French President Francois Mitterrand triggered fresh criticism of his handling of foreign policy from the right-wing opposition today by flying to Syria for a meeting with President Hafez Assad.
Mitterrand's trip to Syria, the first such visit by a French head of state since the country became independent from France in 1946, followed a meeting earlier this month with Libyan leader Muammar Qaddafi on the Greek island of Crete. It has also coincided with a major setback to French policy in Chad and a sudden upsurge in separatist violence on the French island of New Caledonia in the Pacific.
Mitterrand's arrival to a red-carpet welcome in Damascus was almost overshadowed by street demonstrations greeting the surprise return of Assad's brother, Rifaat.
At a state dinner Monday night, President Assad said that "Israel and its allies across the Atlantic" were to blame for undermining relations between France and Syria, United Press International reported.
He added: "We have joined our voices in support for a call for an international Middle East peace conference . . . and realize the importance of the role Europe, and foremost France, can play in convening the conference," state-run media quoted Assad as saying.
[There was no immediate reply from Mitterrand.]

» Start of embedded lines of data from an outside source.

Computed values

r2SCAN meta-GGA predicts that PdAl4Si (space group R-3m) has an absorptive part of the interband relative permittivity at 0.5 eV of 78, an absorptive part of the interband relative permittivity at 0.75 eV of 40, an absorptive part of the interband relative permittivity at 1 eV of 20, an absorptive part of the interband relative permittivity at 1.25 eV of 18, an absorptive part of the interband relative permittivity at 1.5 eV of 13 and an absorptive part of the interband relative permittivity at 2 eV of 14.
r2SCAN meta-GGA predicts that Tb3Cu4Si4 (space group Immm) has an absorptive part of the interband relative permittivity at 0.5 eV of 35, an absorptive part of the interband relative permittivity at 0.75 eV of 18, an absorptive part of the interband relative permittivity at 1 eV of 16, an absorptive part of the interband relative permittivity at 1.25 eV of 16, an absorptive part of the interband relative permittivity at 1.5 eV of 19 and an absorptive part of the interband relative permittivity at 2 eV of 18.
r2SCAN meta-GGA gives TiMoGaC (space group P-6m2) an absorptive part of the interband relative permittivity at 3 eV of 17 and an absorptive part of the interband relative permittivity at 5 eV of 13.
r2SCAN meta-GGA gives VNiRuGe (space group I-4m2) an absorptive part of the interband relative permittivity at 3 eV of 26 and an absorptive part of the interband relative permittivity at 5 eV of 10.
Calculated properties

Fe<sub>5</sub>GaP [P4/mmm], Ni substitutional on Fe (12-fold site), sublattice concentration 1/20 by PBEsol+SOC → mean density of states in a window of roughly ±0.4 eV centred on E<sub>F</sub> 0.860 states/eV per atom, net magnetic moment of the simulation cell (spin only) 38.37 μ_B, largest on-site spin moment 2.339 μ_B, highest atom-resolved orbital moment m<sub>L</sub> in absolute value 0.071 μ_B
B2GP-PLYP-D3(BJ)//ωB97X-D3(BJ) run on gaseous PtOBr2, name: dibromooxoplatinum (remark: the singlet is spin-contaminated, so the true gap may differ much; a ground state's spin is unsure) finished: E_el(S = 0) − E_el(S = 1) = -0.18 eV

DFT results

Zr$_{5}$Zn in P-62m by rVV10 => electronic density of states near the Fermi level (within about 0.2 eV) 0.968 states/eV per atom
CuSbS in Pmn2$_{1}$ by r²SCAN (remark: without LO-TO splitting) => ω$_{max}$(Γ) 307 cm-1
ZrZn$_{5}$ in Cmmm by PBEsol (remark: without LO-TO splitting) => ω$_{max}$(Γ) 231 cm-1
ordered AlP$_{0.8}$Sb$_{0.2}$ in Cm by TASK => directionally averaged hole effective mass (harmonic mean) 0.356 m_e
MgRh$_{2}$PdB in P4/mmm by HSE06 => volume per atom 13.6 Å³/atom
InGaB2N4 in I-42m by TASK => effective mass of electrons 0.29 m_e
ordered NbW$_{0.5}$Mo$_{0.5}$ in Fm-3m by rSCAN => volume per atom 16.7 Å³/atom
Ba$_{2}$InO$_{3}$Br in P4/nmm by GW (G₀W₀@HSE06) => computed E$_{gap}$ 3.65 eV
Cd$_{4}$SSe$_{2}$Te in R3m by rev-vdW-DF2 => lowest optical phonon frequency at Γ (imaginary shown as negative) 13.16 cm-1
ScAlO3 in P21/m by AM05 => average high-frequency dielectric constant 3.544, n$_{∞}$ (orientational average) 1.883
ZrZnIn$_{2}$ in P4/mmm, at 1.5 GPa by SevenNet-0 (machine-learned potential) => lowest optical phonon frequency at Γ (imaginary shown as negative) 88.29 cm-1
La$_{3}$MoO$_{6}$ in R-3 by LAK (remark: not the ground state; doubtful: it includes the strain energy of another functional's geometry) => E$_{form}$ -3.35 eV per atom
Fe$_{5}$Ga in Cmmm by N12 => electronic density of states near the Fermi level (within about 0.2 eV) 0.999 states/eV per atom, spin polarization near the Fermi level -20.53 %, maximum local spin moment 2.269 μB
LiSn in P2/m by PBEsol+D3(BJ) => electronic density of states near the Fermi level (within about 0.4 eV) 0.275 states/eV per atom
NiSnGe in F-43m by WC => electronic density of states near the Fermi level (within about 0.2 eV) 0.388 states/eV per atom, mean Fermi speed 8.022 10⁵ m/s
NiPt in Pm-3m by HSE06 (remark: without LO-TO splitting) => ω$_{max}$(Γ) 226 cm-1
First-principles data

Formula; Space group; Theory; Theoretical electronic band gap [eV]
ordered Ge0.4Si0.6; #160; GFN1-xTB (tight binding); 0.3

Computed values

hybrid DFT (HSE06) predicts that the point defect Vac_{Zr} in HfZrO4 (HZO) in Pc (polar orthorhombic phase, Hf and Zr in alternate (001) planes, charge -1, spin 1/2, about C1 symmetry, nucleus: O with 1 O at 1.32 Å, 1 Zr at 2.29 Å and 1 Hf at 2.38 Å, 1.32 Å from the atom with the most spin) (remark: the state is in doubt) has a p contribution to the site's PAW-sphere spin magnetisation of 0.274 electrons.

DFT results

- RuPt₂Ni₂Al₅(110) slab (space group P4mm, tetragonal), film 4.2 angstroms in thickness: PBEsol+DMFT max. long-lived d moment (PM state) 0.166 μ_B, largest instantaneous d-shell magnetic moment 1.415 μ_B, quasiparticle mass enhancement 1.161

Simulation summary

Ni5In2Sn (Cmmm) by HSE06 => energy of mixing from Ni5In3 and Ni5Sn3 in the Cmmm structure -11.28 meV/atom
Task: estimate the PBE0 result for Pb2NiWO6 [Fm-3m].
Answer: calculated bandgap energy 4.5 eV

Task: estimate the PBE0@PBE result for Zr2GeSiO8 [P3m1].
Answer: calculated bandgap energy 6.4 eV

Task: estimate the r2SCAN+D4 result for trigonal Te [P3121] (ε_biax = -2% in the (0001) plane).
Answer: calculated bandgap energy 0.2 eV
In experiments on unstrained Te (hexagonal, P3121), the band gap is 0.33 eV.

Task: estimate the vdW-DF-cx result for W4Mo3 [Fmmm] (ε_biax = -0.5% in the (001) plane).
Answer: calculated bandgap energy 0.0 eV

{"compound": "amorphous HfO2 with 6.7 OH per nm²", "system": "reaction HfCp(OMe)3 → Hf(C5H5)(OMe)2* + OMe* (HfCp(OMe)3 = (cyclopentadienyl)trimethoxohafnium), 1.19 nm² cell", "method": "r²SCAN+rVV10", "remark": "one patch of a glass that a learned potential made", "length of the new Hf-O bond in the product (shorter of two) [Å]": 2.00, "length of the new Hf-O bond in the product (longer of two) [Å]": 2.08}
{"compound": "SiO2 (amorphous, 4.1 surface F per nm²)", "system": "reaction HfCl4 → HfCl3* + Cl* (opening one of the surface's Si-O bonds), 1.45 nm² of surface per supercell", "method": "r²SCAN+rVV10", "remark": "one patch of a glass that a learned potential made; the slab has a lower form", "length of the new Hf-O bond in the product [Å]": 1.92, "length of the new Cl-Si bond in the product [Å]": 2.02}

[Coinciding with Mitterrand's visit to Syria, the commander in chief of the Libyan armed forces arrived in Damascus Monday night, the Syrian news agency SANA reported. There was no indication whether Mitterrand and Brig. Gen. Abu Bakr Younis Jabir would meet, Reuter reported.]
The sudden spate of overseas problems confronting France has embarrassed Mitterrand politically at a time when his standing in the opinion polls has dropped sharply because of economic difficulties.
A storm of criticism has surrounded Mitterrand's handling of the situation in Chad. Last week, opposition members of the National Assembly attacked his decision to meet with Qaddafi after Libya's failure to respect the terms of a September agreement with France to withdraw its troops from the former French colony of Chad.
Yesterday, five Gaullist former prime ministers issued a statement expressing concern about a breakdown of law and order in New Caledonia, where separatist politicians have announced the establishment of a "provisional government."
Today a former member of Mitterrand's own government, Michel Jobert, said the president should have stayed in Paris to look after the crisis in New Caledonia.
Jobert, who also served as foreign minister in a previous Gaullist administration, noted that questions remain about Syria's possible role in the murder of a former French ambassador to Lebanon. Other commentators cited Syrian opposition to French policy in Lebanon.
French officials have defended Mitterrand's decision to meet with Qaddafi and Assad on the ground that France traditionally has sought to maintain its links with the Arab world by being prepared to talk to anybody.
A Mitterrand confidant, Louis Mermaz, defended the president's foreign policies today.
"We have to speak to different partners if we want France to play a role in the Middle East," Mermaz, who is president of the French National Assembly, said.
The three-day presidential trip began under a public relations cloud after stringent baggage and body searches by Syrian security men prompted protests by arriving French journalists and a formal complaint by the French ambassador to the Syrian Foreign Ministry. Syrian officials at first also attempted to prevent French television from transmitting news film of Rifaat Assad's return to Damascus from Paris.